TASK DIRECTIONS:
Copy, from the data below, every line that has "shows" in it.

Collected data:

# # # # #

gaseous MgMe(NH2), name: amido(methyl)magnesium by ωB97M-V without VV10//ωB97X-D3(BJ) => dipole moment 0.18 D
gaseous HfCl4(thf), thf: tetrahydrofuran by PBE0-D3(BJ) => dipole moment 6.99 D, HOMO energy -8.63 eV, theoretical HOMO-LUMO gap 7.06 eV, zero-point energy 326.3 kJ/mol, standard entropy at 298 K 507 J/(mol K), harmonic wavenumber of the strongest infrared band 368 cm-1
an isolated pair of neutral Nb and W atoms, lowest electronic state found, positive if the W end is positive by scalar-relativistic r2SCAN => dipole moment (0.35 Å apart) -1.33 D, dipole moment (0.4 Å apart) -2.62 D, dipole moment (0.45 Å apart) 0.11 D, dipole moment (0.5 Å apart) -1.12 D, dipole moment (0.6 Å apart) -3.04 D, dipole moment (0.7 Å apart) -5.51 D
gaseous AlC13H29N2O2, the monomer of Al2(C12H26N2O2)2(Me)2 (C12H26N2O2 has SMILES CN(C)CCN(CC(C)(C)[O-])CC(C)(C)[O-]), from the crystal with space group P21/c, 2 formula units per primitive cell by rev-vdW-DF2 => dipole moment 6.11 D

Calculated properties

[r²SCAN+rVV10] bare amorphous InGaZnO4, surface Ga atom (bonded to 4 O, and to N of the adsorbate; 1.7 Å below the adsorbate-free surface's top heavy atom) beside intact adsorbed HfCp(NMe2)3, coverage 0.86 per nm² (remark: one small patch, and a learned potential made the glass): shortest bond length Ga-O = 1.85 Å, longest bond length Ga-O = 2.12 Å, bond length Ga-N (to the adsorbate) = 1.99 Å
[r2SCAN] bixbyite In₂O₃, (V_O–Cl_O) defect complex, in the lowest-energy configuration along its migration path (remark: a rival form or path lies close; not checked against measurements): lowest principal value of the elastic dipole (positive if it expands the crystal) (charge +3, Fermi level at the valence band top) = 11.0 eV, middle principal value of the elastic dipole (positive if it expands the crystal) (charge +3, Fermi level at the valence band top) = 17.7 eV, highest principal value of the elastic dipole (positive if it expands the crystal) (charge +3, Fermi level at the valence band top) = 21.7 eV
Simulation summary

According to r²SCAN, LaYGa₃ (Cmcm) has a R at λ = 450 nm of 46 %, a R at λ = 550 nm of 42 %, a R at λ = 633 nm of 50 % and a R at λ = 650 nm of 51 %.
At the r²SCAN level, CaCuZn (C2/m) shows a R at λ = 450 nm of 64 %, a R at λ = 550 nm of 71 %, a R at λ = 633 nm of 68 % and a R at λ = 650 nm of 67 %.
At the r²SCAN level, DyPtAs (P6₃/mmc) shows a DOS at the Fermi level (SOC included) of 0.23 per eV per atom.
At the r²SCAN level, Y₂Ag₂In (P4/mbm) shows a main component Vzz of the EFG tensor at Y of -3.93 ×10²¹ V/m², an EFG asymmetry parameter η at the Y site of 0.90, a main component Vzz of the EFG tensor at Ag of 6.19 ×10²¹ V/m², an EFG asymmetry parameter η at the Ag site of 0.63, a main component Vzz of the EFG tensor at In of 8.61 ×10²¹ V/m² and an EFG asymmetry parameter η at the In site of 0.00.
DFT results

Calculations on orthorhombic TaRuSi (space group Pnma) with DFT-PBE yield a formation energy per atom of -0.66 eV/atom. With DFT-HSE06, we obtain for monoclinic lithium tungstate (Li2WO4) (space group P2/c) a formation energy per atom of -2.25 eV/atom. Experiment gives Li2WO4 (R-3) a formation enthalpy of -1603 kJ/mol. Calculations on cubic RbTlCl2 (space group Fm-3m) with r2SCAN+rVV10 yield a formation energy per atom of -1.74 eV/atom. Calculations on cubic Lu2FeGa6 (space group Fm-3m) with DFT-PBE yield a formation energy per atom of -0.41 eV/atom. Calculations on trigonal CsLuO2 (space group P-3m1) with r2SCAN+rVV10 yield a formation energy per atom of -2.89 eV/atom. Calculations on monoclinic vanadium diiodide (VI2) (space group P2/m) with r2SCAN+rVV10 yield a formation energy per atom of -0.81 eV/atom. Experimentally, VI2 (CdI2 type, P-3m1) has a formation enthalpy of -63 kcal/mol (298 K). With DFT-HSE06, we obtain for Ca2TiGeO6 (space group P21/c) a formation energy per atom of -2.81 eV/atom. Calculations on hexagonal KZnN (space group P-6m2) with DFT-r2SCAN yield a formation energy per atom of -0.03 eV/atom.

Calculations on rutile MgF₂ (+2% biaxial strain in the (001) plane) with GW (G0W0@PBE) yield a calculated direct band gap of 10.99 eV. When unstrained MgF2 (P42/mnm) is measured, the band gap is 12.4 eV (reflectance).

# # # # #

RESULT FOR THIS TASK:
At the r²SCAN level, CaCuZn (C2/m) shows a R at λ = 450 nm of 64 %, a R at λ = 550 nm of 71 %, a R at λ = 633 nm of 68 % and a R at λ = 650 nm of 67 %.
At the r²SCAN level, DyPtAs (P6₃/mmc) shows a DOS at the Fermi level (SOC included) of 0.23 per eV per atom.
At the r²SCAN level, Y₂Ag₂In (P4/mbm) shows a main component Vzz of the EFG tensor at Y of -3.93 ×10²¹ V/m², an EFG asymmetry parameter η at the Y site of 0.90, a main component Vzz of the EFG tensor at Ag of 6.19 ×10²¹ V/m², an EFG asymmetry parameter η at the Ag site of 0.63, a main component Vzz of the EFG tensor at In of 8.61 ×10²¹ V/m² and an EFG asymmetry parameter η at the In site of 0.00.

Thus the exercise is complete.